I’m curious to know if you have heard bickering or sensed some tension between competitive artists when they spoke during an art association meeting, while attending a gallery opening or art conference, exhibiting next to each other in an outdoor fair, or participating in a plein air painting event. Those uncomfortable situations sometimes happen, especially when there is a large prize or commission at stake.
That kind of rivalry occurred in the 16th century in Venice, Italy, when three of the greatest masters were vying for patronage from wealthy noblemen, merchants, and members of the clergy. Titian (ca. 1488–1576), Tintoretto (1518–1594), and Veronese (1528–1588) spent almost four decades competing with one another, and the evidence of their rivalry is the theme of an extraordinary exhibition at the Museum of Fine Arts, Boston. The show, Titan, Tintoretto, Veronese: Rivals in Renaissance Venice (March 15 through August 16), explores the artistic exchange between three of the first masters to use oil paints and the degree to which they challenged one another in the execution of large canvases.

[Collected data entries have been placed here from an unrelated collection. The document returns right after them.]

Q: What does ML-r2SCAN meta-GGA give for amorphous N71Ga29 oxide (remark: a learned potential made the glass)?
A: The static dielectric constant ε0 is 7.08.

Task: estimate the ML-r2SCAN meta-GGA result for GdIrO₆SbTl₃ in P1̄ (at T = 300 K).
Answer: κL (isotopically pure) 1.18 W m-1 K-1

Task: estimate the ML-r2SCAN meta-GGA result for CsLiSe₂Zn in I4̄m2.
Answer: estimated energy band gap 2.52 eV

Q: What does ML-r2SCAN+rVV10 give for Au₃PS₄ in P4̄3m?
A: The estimated energy band gap is 0.00 eV.

Q: What does ML-r2SCAN with HSE06 band edges give for La on Ba's site in Ba4LaO(AlO3)3 in Cm (in the growth that favours it most) (remark: further charges may be stable)?
A: The formation energy (EF = Eg/2) is -1.25 eV.

Q: What does ML-r2SCAN+rVV10 with HSE06 band edges give for Fm-3m CaS(100) on I-4 Cu2ZnSnSe4(100)?
A: The band offset VBM(CaS) − VBM(Cu₂ZnSnSe₄) is -0.16 eV.

Task: estimate the ML-r2SCAN with HSE06 band edges result for Hf₅Ge₃ on a diamond(100) substrate (remark: this method failed a lab check).
Answer: ΦBn 3.96 eV

Task: estimate the ML-r2SCAN meta-GGA result for Ag on an AlSb(001) substrate.
Answer: interface energy per unit area 0.67 J/m²

Task: estimate the ML-HSE06 + spin-orbit coupling result for the interface of In₀.₈₁₂₅Al₀.₁₈₇₅As₀.₁₈₇₅Sb₀.₈₁₂₅ with In₀.₃₁₂₅Ga₀.₆₈₇₅P₀.₁₂₅Sb₀.₈₇₅ grown on In₀.₈₁₂₅Ga₀.₁₈₇₅As(110) (remark: this method failed a lab check).
Answer: band offset CBM(In₀.₃₁₂₅Ga₀.₆₈₇₅P₀.₁₂₅Sb₀.₈₇₅) − CBM(In₀.₈₁₂₅Al₀.₁₈₇₅As₀.₁₈₇₅Sb₀.₈₁₂₅) 0.11 eV

Task: estimate the ML-r2SCAN with hybrid band edges result for the GaN–Be₀.₈Ge₀.₂O₁.₂ interface (remark: a learned potential made the glass; this method failed a lab check).
Answer: conduction band offset (CBO, Be₀.₈Ge₀.₂O₁.₂ minus GaN) 2.24 eV

Task: estimate the ML-r2SCAN+rVV10 result for a CuAlSe₂(110) (I4̄2d)/InP(110) (F4̄3m) stack (remark: this method failed a lab check).
Answer: work of separation (WoS) 1.11 J/m²

Task: estimate the ML-HSE06 hybrid DFT result for AmCs₄O₅ in I4.
Answer: estimated energy band gap 2.41 eV

Task: estimate the ML-r2SCAN meta-GGA result for Np and Pu on each other's sites in NpPuB4 in P6/mmm (charge: 0).
Answer: defect formation energy E_form of a closely spaced antisite pair 0.25 eV

Q: What does ML-HSE06 + spin-orbit coupling give for the interface of Al₀.₆₂₅In₀.₃₇₅P with Ge grown on Si₀.₀₉₃₇₅Ge₀.₉₀₆₂₅(110) (remark: this method failed a lab check)?
A: The band offset VBM(In₀.₃₇₅Al₀.₆₂₅P) − VBM(Ge) is -1.43 eV.

Task: estimate the ML-r2SCAN+rVV10 result for C₁₂H₁₃ClO₄ in P1̄.
Answer: effective mass of holes 9.0 m_0

Task: estimate the ML-r2SCAN+rVV10 result for amorphous Cu88Zr12 oxide (remark: a learned potential made the glass).
Answer: formation energy E_f -1.51 eV atom⁻¹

Venetian artists were at a disadvantage before the introduction of oil paints because the city’s humid climate made it difficult to create frescoes and panel paintings with water-based materials like egg tempera and plaster. However, when oil painting on canvas was introduced, young Titian took full advantage of the rich colors and textures of the paints, as well as the ability to work on large pieces of lightweight canvas. He was able to sell his pictures to Venetians who were among the wealthiest patrons in all of Europe. Soon young Tintoretto was competing with Titian by working faster and more aggressively, forcing the older artist to be less subtle and detailed in his paintings.
Before long, Veronese started modeling himself after Titian and won commissions in his hometown of Verona and, eventually, in Venice. Then the three artists began to play a game of one-upmanship by painting the same subjects and by showing that one could paint a subject—such as armor—better than the others. Although the rivalry annoyed the three masters, it actually made each of them a better artist. Their productivity, skill, and inventiveness increased rapidly, if only because they had to be better than their competitors.
It would be nice to think that great artists respect and encourage each other, but we know that wasn’t the case in the 16th century, and it isn’t the reality today. Sometimes squabbles and disagreements are damaging, but hopefully a healthy competition will motivate artists to work to their best ability as it did with Titian, Tintoretto, and Veronese. I’d be curious to know if you have experienced these kinds of stimulating rivalries.